What is required: Print the whole listing, keeping every line exactly as given.

Supplied material:
..........
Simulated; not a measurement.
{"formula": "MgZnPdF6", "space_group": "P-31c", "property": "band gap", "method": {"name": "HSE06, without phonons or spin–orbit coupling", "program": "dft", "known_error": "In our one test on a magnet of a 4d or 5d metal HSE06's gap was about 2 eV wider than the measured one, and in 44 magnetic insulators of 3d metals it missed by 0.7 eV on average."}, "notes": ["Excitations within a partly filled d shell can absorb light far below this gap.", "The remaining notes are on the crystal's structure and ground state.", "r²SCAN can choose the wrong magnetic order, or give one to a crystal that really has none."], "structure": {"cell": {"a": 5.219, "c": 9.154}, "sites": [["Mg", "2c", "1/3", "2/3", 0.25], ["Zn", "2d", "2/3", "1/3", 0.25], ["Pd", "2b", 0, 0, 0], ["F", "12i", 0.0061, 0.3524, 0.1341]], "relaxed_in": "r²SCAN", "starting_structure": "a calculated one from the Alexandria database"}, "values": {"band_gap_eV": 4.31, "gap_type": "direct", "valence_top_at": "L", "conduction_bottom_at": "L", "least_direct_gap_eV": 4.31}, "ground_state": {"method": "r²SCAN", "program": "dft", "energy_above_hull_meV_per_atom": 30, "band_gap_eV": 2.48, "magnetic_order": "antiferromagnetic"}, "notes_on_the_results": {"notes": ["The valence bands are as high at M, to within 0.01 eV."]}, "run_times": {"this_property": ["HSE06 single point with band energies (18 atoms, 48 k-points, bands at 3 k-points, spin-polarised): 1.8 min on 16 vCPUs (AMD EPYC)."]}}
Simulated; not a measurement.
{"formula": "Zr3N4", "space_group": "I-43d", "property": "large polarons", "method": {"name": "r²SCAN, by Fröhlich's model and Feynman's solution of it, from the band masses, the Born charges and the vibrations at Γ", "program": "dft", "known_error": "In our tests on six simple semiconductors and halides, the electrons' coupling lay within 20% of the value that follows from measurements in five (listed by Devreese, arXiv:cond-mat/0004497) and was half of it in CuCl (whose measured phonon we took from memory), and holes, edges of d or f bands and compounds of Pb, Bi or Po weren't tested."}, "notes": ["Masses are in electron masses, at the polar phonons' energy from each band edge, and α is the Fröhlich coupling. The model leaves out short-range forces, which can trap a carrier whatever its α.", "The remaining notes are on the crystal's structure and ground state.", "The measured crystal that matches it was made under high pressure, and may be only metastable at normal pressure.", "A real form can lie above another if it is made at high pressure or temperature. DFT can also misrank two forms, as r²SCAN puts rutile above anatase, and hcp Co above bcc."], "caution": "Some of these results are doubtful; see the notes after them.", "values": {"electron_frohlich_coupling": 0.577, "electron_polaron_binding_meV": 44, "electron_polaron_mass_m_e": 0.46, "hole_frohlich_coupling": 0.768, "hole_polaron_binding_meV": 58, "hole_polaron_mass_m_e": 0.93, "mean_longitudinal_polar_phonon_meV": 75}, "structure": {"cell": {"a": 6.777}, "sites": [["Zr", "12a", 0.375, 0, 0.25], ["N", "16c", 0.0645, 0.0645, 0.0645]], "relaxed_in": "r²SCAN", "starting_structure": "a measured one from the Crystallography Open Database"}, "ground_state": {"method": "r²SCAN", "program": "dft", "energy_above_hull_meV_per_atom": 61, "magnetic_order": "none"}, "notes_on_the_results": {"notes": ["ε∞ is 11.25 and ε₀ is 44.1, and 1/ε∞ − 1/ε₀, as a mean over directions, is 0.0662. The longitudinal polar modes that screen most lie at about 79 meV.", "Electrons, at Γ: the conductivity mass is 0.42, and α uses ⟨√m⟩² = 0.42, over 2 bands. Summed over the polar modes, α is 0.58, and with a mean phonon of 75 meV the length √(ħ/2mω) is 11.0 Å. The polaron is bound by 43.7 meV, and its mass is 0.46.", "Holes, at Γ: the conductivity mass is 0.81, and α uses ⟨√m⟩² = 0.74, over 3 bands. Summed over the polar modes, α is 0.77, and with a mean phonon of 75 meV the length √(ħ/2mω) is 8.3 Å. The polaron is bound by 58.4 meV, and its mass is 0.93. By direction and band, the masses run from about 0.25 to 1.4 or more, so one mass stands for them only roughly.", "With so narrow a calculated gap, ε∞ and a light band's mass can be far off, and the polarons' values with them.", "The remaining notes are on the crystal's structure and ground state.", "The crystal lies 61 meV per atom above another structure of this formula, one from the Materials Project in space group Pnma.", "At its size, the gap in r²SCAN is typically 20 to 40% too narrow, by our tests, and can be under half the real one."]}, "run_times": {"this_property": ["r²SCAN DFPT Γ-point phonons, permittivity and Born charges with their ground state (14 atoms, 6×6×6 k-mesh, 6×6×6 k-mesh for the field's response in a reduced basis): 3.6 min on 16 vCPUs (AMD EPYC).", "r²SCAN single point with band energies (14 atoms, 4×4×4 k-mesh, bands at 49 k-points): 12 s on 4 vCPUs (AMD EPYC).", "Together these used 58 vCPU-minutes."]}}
..........
Task answer:
Simulated; not a measurement.
{"formula": "MgZnPdF6", "space_group": "P-31c", "property": "band gap", "method": {"name": "HSE06, without phonons or spin–orbit coupling", "program": "dft", "known_error": "In our one test on a magnet of a 4d or 5d metal HSE06's gap was about 2 eV wider than the measured one, and in 44 magnetic insulators of 3d metals it missed by 0.7 eV on average."}, "notes": ["Excitations within a partly filled d shell can absorb light far below this gap.", "The remaining notes are on the crystal's structure and ground state.", "r²SCAN can choose the wrong magnetic order, or give one to a crystal that really has none."], "structure": {"cell": {"a": 5.219, "c": 9.154}, "sites": [["Mg", "2c", "1/3", "2/3", 0.25], ["Zn", "2d", "2/3", "1/3", 0.25], ["Pd", "2b", 0, 0, 0], ["F", "12i", 0.0061, 0.3524, 0.1341]], "relaxed_in": "r²SCAN", "starting_structure": "a calculated one from the Alexandria database"}, "values": {"band_gap_eV": 4.31, "gap_type": "direct", "valence_top_at": "L", "conduction_bottom_at": "L", "least_direct_gap_eV": 4.31}, "ground_state": {"method": "r²SCAN", "program": "dft", "energy_above_hull_meV_per_atom": 30, "band_gap_eV": 2.48, "magnetic_order": "antiferromagnetic"}, "notes_on_the_results": {"notes": ["The valence bands are as high at M, to within 0.01 eV."]}, "run_times": {"this_property": ["HSE06 single point with band energies (18 atoms, 48 k-points, bands at 3 k-points, spin-polarised): 1.8 min on 16 vCPUs (AMD EPYC)."]}}
Simulated; not a measurement.
{"formula": "Zr3N4", "space_group": "I-43d", "property": "large polarons", "method": {"name": "r²SCAN, by Fröhlich's model and Feynman's solution of it, from the band masses, the Born charges and the vibrations at Γ", "program": "dft", "known_error": "In our tests on six simple semiconductors and halides, the electrons' coupling lay within 20% of the value that follows from measurements in five (listed by Devreese, arXiv:cond-mat/0004497) and was half of it in CuCl (whose measured phonon we took from memory), and holes, edges of d or f bands and compounds of Pb, Bi or Po weren't tested."}, "notes": ["Masses are in electron masses, at the polar phonons' energy from each band edge, and α is the Fröhlich coupling. The model leaves out short-range forces, which can trap a carrier whatever its α.", "The remaining notes are on the crystal's structure and ground state.", "The measured crystal that matches it was made under high pressure, and may be only metastable at normal pressure.", "A real form can lie above another if it is made at high pressure or temperature. DFT can also misrank two forms, as r²SCAN puts rutile above anatase, and hcp Co above bcc."], "caution": "Some of these results are doubtful; see the notes after them.", "values": {"electron_frohlich_coupling": 0.577, "electron_polaron_binding_meV": 44, "electron_polaron_mass_m_e": 0.46, "hole_frohlich_coupling": 0.768, "hole_polaron_binding_meV": 58, "hole_polaron_mass_m_e": 0.93, "mean_longitudinal_polar_phonon_meV": 75}, "structure": {"cell": {"a": 6.777}, "sites": [["Zr", "12a", 0.375, 0, 0.25], ["N", "16c", 0.0645, 0.0645, 0.0645]], "relaxed_in": "r²SCAN", "starting_structure": "a measured one from the Crystallography Open Database"}, "ground_state": {"method": "r²SCAN", "program": "dft", "energy_above_hull_meV_per_atom": 61, "magnetic_order": "none"}, "notes_on_the_results": {"notes": ["ε∞ is 11.25 and ε₀ is 44.1, and 1/ε∞ − 1/ε₀, as a mean over directions, is 0.0662. The longitudinal polar modes that screen most lie at about 79 meV.", "Electrons, at Γ: the conductivity mass is 0.42, and α uses ⟨√m⟩² = 0.42, over 2 bands. Summed over the polar modes, α is 0.58, and with a mean phonon of 75 meV the length √(ħ/2mω) is 11.0 Å. The polaron is bound by 43.7 meV, and its mass is 0.46.", "Holes, at Γ: the conductivity mass is 0.81, and α uses ⟨√m⟩² = 0.74, over 3 bands. Summed over the polar modes, α is 0.77, and with a mean phonon of 75 meV the length √(ħ/2mω) is 8.3 Å. The polaron is bound by 58.4 meV, and its mass is 0.93. By direction and band, the masses run from about 0.25 to 1.4 or more, so one mass stands for them only roughly.", "With so narrow a calculated gap, ε∞ and a light band's mass can be far off, and the polarons' values with them.", "The remaining notes are on the crystal's structure and ground state.", "The crystal lies 61 meV per atom above another structure of this formula, one from the Materials Project in space group Pnma.", "At its size, the gap in r²SCAN is typically 20 to 40% too narrow, by our tests, and can be under half the real one."]}, "run_times": {"this_property": ["r²SCAN DFPT Γ-point phonons, permittivity and Born charges with their ground state (14 atoms, 6×6×6 k-mesh, 6×6×6 k-mesh for the field's response in a reduced basis): 3.6 min on 16 vCPUs (AMD EPYC).", "r²SCAN single point with band energies (14 atoms, 4×4×4 k-mesh, bands at 49 k-points): 12 s on 4 vCPUs (AMD EPYC).", "Together these used 58 vCPU-minutes."]}}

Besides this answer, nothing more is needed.